Monday, January 26, 2015

'American Sniper' Is Full Steam Ahead with a Record-Breaking Second Weekend

American Sniper

American Sniper sees you saying "January movies don't do well!," and it lauuuughs and laughs. After a record-shattering opening last weekend (it made more than double what January's previous best opener, Ride Along, did), the six-time Oscar nominee pulled in $64 million this weekend, for the highest-grossing second weekend in January and the eight highest-grossing second weekend ever. It's already earned nearly $250 million worldwide and could easily make $350 million by the end of its run, which--considering its Christmas Day release--would make it 2014's highest-grossing film. Sorry, Mockingjay - Part 1. You thought you had it in the bank, and then this latecomer comes along and messes with your laurels.

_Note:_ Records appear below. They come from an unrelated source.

DFT results

* V$_{2}$SiO$_{5}$ (space group P$\bar{1}$, triclinic): r2SCAN meta-GGA volume per atom 10.3 Å³ per atom
* La3BeCrS7 (space group P63): r2SCAN meta-GGA volume per atom 22.4 Å³ per atom
* wolframite-type ScTaO4 (space group P2/c): r2SCAN meta-GGA volume per atom 11.6 Å³ per atom
* TaW2 (space group P63/mmc): r2SCAN meta-GGA volume per atom 17.3 Å³ per atom
* cubic FeCsO$_{2}$: r2SCAN+U volume per atom 19.4 Å³ per atom
* tantalum selenide (Ta$_{2}$Se$_{9}$) (space group P$\bar{1}$, triclinic): r2SCAN+rVV10 volume per atom 25.8 Å³ per atom
* Al$_{2}$CuSe$_{3}$I (space group P1, triclinic): HSE06 hybrid DFT volume per atom 26.1 Å³ per atom
* bismuth magnesium telluride (Bi$_{2}$MgTe$_{4}$) (space group R$\bar{3}$m, rhombohedral): vdW-DF3-opt2 volume per atom 32.3 Å³ per atom
* calcium bismuth antimonide (Ca$_{5}$Bi$_{2}$Sb$_{2}$) (space group Cmce, orthorhombic): r2SCAN+rVV10 volume per atom 31.0 Å³ per atom
* HfZrFe4 (space group F-43m): r2SCAN meta-GGA volume per atom 14.7 Å³ per atom
* magnesium hafnium nitride (MgHfN$_{2}$) (space group I4$_{1}$/amd, tetragonal): r2SCAN meta-GGA volume per atom 11.1 Å³ per atom
* AgPN$_{2}$ (space group I$\bar{4}$2d, tetragonal): r2SCAN meta-GGA volume per atom 11.0 Å³ per atom
* intermetallic Ta$_{3}$Mo$_{5}$ (space group Immm, orthorhombic): r2SCAN meta-GGA volume per atom 16.4 Å³ per atom
* intermetallic Mn$_{3}$Co$_{3}$Ga$_{2}$ (space group Pmmm, orthorhombic): r2SCAN meta-GGA volume per atom 12.8 Å³ per atom
* intermetallic Y$_{3}$Pd$_{3}$Ga$_{8}$ (space group Immm, orthorhombic): r2SCAN meta-GGA volume per atom 18.1 Å³ per atom
* Ti3Zn2O (space group P4132): r2SCAN+rVV10 volume per atom 13.0 Å³ per atom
Calculated properties

formula  space group  functional  remark  result
CdTe containing 10^20.6 Li atoms/cm³, grown at 1000 °C and anion richness 0.9 (0 = anion-poor, 1 = anion-rich)  -  Ours   (r²SCAN)  -  log10 hole carrier concentration (cm-3) 20.14; acceptor level measured from the valence-band edge 0.0498 eV; base-10 logarithm of the compensating charge per cubic centimeter 19.78; log10 of the solid solubility limit in atoms/cm³ 21.39; supersaturation Δμ -0.137 eV
La5Tl3  I4/mcm  PBE  -  theoretical density 8.15 g/cm3; energy above the convex hull of competing phases -21 meV/atom; energy of cohesion 3.75 eV per atom; Fermi-level density of states 1.20 per eV per atom
KLiBi2O6  P-31m  DD-r²SCANH with spin-orbit coupling  -  calculated bandgap energy 4.61 eV
pyrite-type P2Pt(100) surface  Pa-3  r²SCAN+rVV10  -  semilocal ionisation potential IP = E_vac − E_V 5.95 eV; χ (semilocal DFT) 4.43 eV
F7InPb  P21  r²SCAN+rVV10  -  formation energy -2.40 eV per atom
P2RbRu2  I4/mmm  PBE  -  formation energy -0.63 eV per atom
Si: silicon with 1 In and 2 Si added, in charge state +2, structure 867067  -  Ours   (PBEsol)  -  relative energy (starting structure = 0) -1.36 eV
AlN/GaN heterostructure at −2% strain (TiC gate, 13 ML barrier, In in layer 2 of the channel)  -  Ours   (LDA)  planes in order from the GaN  two-dimensional carrier density n_2D 18.1 10¹²/cm²; average barrier height 2.44 eV; minimum rumpling of a nitride plane 0.58 angstrom; 2DEG depth 3.48 angstrom; subband splitting ΔE 1.05 eV
BaRu2Si2  I4/mmm  PBE  -  calculated bandgap energy 0.00 eV
Be3K2Te4  C222  r²SCAN+rVV10  -  theoretical density 4.23 g/cm3; energy above the convex hull of competing phases 43 meV/atom; energy of cohesion 3.30 eV per atom
Al3Os  P42/mnm  r2SCAN  -  net spin moment 0.00 μB/atom
CaSi2Y(011) surface  Pmn21  r2SCAN  -  E_surf 1.18 J/m²
ScZrNi2Pb2  R3m  r2SCAN  -  theoretical density 9.26 g/cm3; energy above the convex hull of competing phases -11 meV/atom; energy of cohesion 4.58 eV per atom; Fermi-level density of states 0.53 per eV per atom
CaCu2Si  P63/mmc  r2SCAN  -  atomic volume 17.7 Å3/atom
BiBr2O  I4/mmm  r²SCAN+rVV10  -  atomic volume 27.5 Å3/atom
GdLa2O6Y  Pm  r2SCAN  -  theoretical density 6.81 g/cm3; energy of cohesion 7.01 eV per atom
DFT results

1. ZrTaCo2Ni2 [Imm2]: PET-OMat-S (machine-learned potential) transverse sound velocity vt of the polycrystalline aggregate 2.736 km/s, ΘD (elastic) 385.2 K
2. Ba2CaLi4P4Sr [C2/m, #12]: SevenNet-0 (machine-learned potential) transverse sound velocity vt of the polycrystalline aggregate 2.432 km/s, ΘD (elastic) 284.1 K
3. Ag2NiO2Se2Sr2 [I4/mmm, #139]: GGA-PBEsol transverse sound velocity vt of the polycrystalline aggregate 2.231 km/s, ΘD (elastic) 286.6 K
4. Ag2Ca2LaTe6Y [C2/m, #12]: r²SCAN transverse sound velocity vt of the polycrystalline aggregate 1.791 km/s, ΘD (elastic) 189.3 K
5. As3Nb2P5Ta2 [P1, #1]: GGA-PBEsol transverse sound velocity vt of the polycrystalline aggregate 3.744 km/s, ΘD (elastic) 485.6 K
6. AsCu3KPRb2 [R3m, #160]: r²SCAN transverse sound velocity vt of the polycrystalline aggregate 1.443 km/s, ΘD (elastic) 163.2 K
7. RuCo2Rh6 [Immm]: MACE-MPA-0 (machine-learned potential) transverse sound velocity vt of the polycrystalline aggregate 3.472 km/s, ΘD (elastic) 482.2 K
8. AgAu3Cs2Rb2S2Se2 [P1, #1]: PET-MAD-S 1.6 (machine-learned potential) transverse sound velocity vt of the polycrystalline aggregate 1.077 km/s, ΘD (elastic) 107.8 K
9. HfRh3Ta2Zn6 [Cmm2, #35]: r²SCAN transverse sound velocity vt of the polycrystalline aggregate 2.345 km/s, ΘD (elastic) 316.4 K
10. AsO8Sc2V [I-4m2, #119]: GGA-PBEsol transverse sound velocity vt of the polycrystalline aggregate 3.822 km/s, ΘD (elastic) 563.3 K
11. Ba2MgSi2Sr [Pmc21, #26]: MACE-MPA-0 (machine-learned potential) transverse sound velocity vt of the polycrystalline aggregate 2.219 km/s, ΘD (elastic) 232.8 K
12. B2 MoW: SG4 transverse sound velocity vt of the polycrystalline aggregate 3.115 km/s, ΘD (elastic) 414.7 K
13. O4TiZr7 [P3m1, #156]: SevenNet-l3i5 (machine-learned potential) (remark: doubtful: it relaxed to a cell whose proportions differ from the given one's by over 8%) transverse sound velocity vt of the polycrystalline aggregate 2.532 km/s, ΘD (elastic) 342.1 K
14. Bi3Hf2Sb3 [Cm, #8]: HSE transverse sound velocity vt of the polycrystalline aggregate 1.950 km/s, ΘD (elastic) 217.8 K
15. AgGa2La [Cmcm, #63]: HSE transverse sound velocity vt of the polycrystalline aggregate 2.396 km/s, ΘD (elastic) 283.8 K
16. O6ThTiZr [Cm, #8]: GGA-PBEsol transverse sound velocity vt of the polycrystalline aggregate 3.059 km/s, ΘD (elastic) 427.6 K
RbNaBr2 (R-3m) by r²SCAN+rVV10 → hole mass (in the ab plane) 3.5 m_e, hole mass (along c) 3.1 m_e
Y3Mg3Rh2Zn (P-62m) by r²SCAN → colour CIELAB (L*) 82, colour CIELAB (a*) 0.00, colour CIELAB (b*) 0.00, colour CIELAB (C*) 0.00
monoclinic Ce$_{4}$TiO$_{4}$S$_{4}$ (#12) by r²SCAN → energy of formation -2.99 eV/atom
rhombohedral SnVS$_{2}$ (#166) by HSE06 → calculated band gap 0.00 eV
cubic UNi$_{2}$Sn (#225) by r²SCAN → unscreened plasma energy of free electrons 2.65 eV, lowest plasmon 15.10 eV, sunlight absorbed by an opaque piece 45 %, daylight through a 10 nm film 26 %, mean interband ε2 from 800 to 2500 nm 44
orthorhombic Mn$_{5}$Si (#38) by r²SCAN → log moment slope with log volume 0.95, hydrostatic bulk modulus 90.9 GPa
rhombohedral LaTc$_{3}$O$_{12}$ (#161) by r²SCAN → distance to the next valence band 0.00 eV
monoclinic InAtBr$_{2}$ (#12) by r²SCAN+rVV10 → volume 35.0 Å³/atom
monoclinic PbH$_{3}$SBr$_{3}$ (#8) by r²SCAN+rVV10 → energy above hull 20 meV/atom, cohesive energy 2.74 eV/atom, density 4.37 g/cm³, formation energy with spin-orbit coupling -0.497 eV/atom
Ca2AgSi3 (Fmmm) by r²SCAN → interband ε2 (0.5 eV) 10, interband ε2 (0.75 eV) 14, interband ε2 (1 eV) 20, interband ε2 (1.25 eV) 12, interband ε2 (1.5 eV) 9.1, interband ε2 (2 eV) 13
BiZnO2F (P4mm) by r²SCAN → field gradient Vzz (F) 4.71 ×10²¹ V/m², field gradient's asymmetry (F) 0.00
orthorhombic SrRh$_{3}$Si$_{2}$ (#74) by r²SCAN → colour CIELAB (L*) 76, colour CIELAB (a*) -3, colour CIELAB (b*) 5, colour CIELAB (C*) 6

When Co6NiAgCu4 (Cm) is calculated with r2SCAN+rVV10 (remark: doubtful: it includes the strain energy of another functional's geometry), the Co<sub>3</sub>AgCu<sub>2</sub>–Co<sub>3</sub>NiCu<sub>2</sub> mixing energy (Amm2 endmembers as reference) is 15.84 meV/atom.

Calculated properties

CeZr3C2N2 (space group P63mc, hexagonal); DFT (r2SCAN); ρ 7.17 g/cm^3; energy above the convex hull of competing phases 59 meV/atom; E_coh 7.12 eV per atom; density of states at the Fermi level 0.33 per eV per atom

DFT results

Calculations on an O atom (in C3H6O2; bonded to H and C; donating an H bond to O) of reacted EtCOOH (turned into C4H9O2 (with CH3 from the slab, on Si)) on amorphous SiO2 surface at a coverage of 4.1 Si-CH3 groups per nm² (θ = 0.69 nm⁻²) with r²SCAN on r²SCAN+rVV10 geometries (remark: one small patch, and a learned potential made the glass; other products may be lower) yield a Bader charge of O (ground state) of -1.19 e, a Bader charge of O (with the core hole, counting its charge) of -0.89 e and an adsorbate's gain of Bader electrons with the core hole (which overstates the charge transfer) of 0.25.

The highest-grossing new release was walking disaster (or camp masterpiece--depends on whom you ask) The Boy Next Door, which made $15 million against a production budget of $4 million. The rest of the top five were holdovers Paddington (weekend gross $12.3 million, total gross $40 million), The Wedding Ringer ($11.6 million; $39.6 million) and Taken 3 ($7.6 million; $76 million).

Mortdecai
Abysmal reviews hurt Disney's Strange Magic and Lionsgate's Mortdecai, which earned only $5.5 million and $4.1 million, respectively. That's Depp's second-worst opening of the last ten years; the only movie that opened with less is a documentary he narrated that only ever played in eight theatres. Looks like Depp's 'stache won't become the next big fashion trend, after all.

The much-buzzed-about Cake opened in limited release and took in approximately $1 million in 482 theatres. Whiplash finally expanded to over 500 theatres and saw its box office more than double. So far it's earned $8.5 million, making it the lowest-grossing Best Picture nominee, not that that means much this year.

Other movies out in limited release were Black Sea ($35,000), Song One ($23,800), Mommy ($21,000), Red Army ($20,100) and The Duke of Burgundy ($13,000).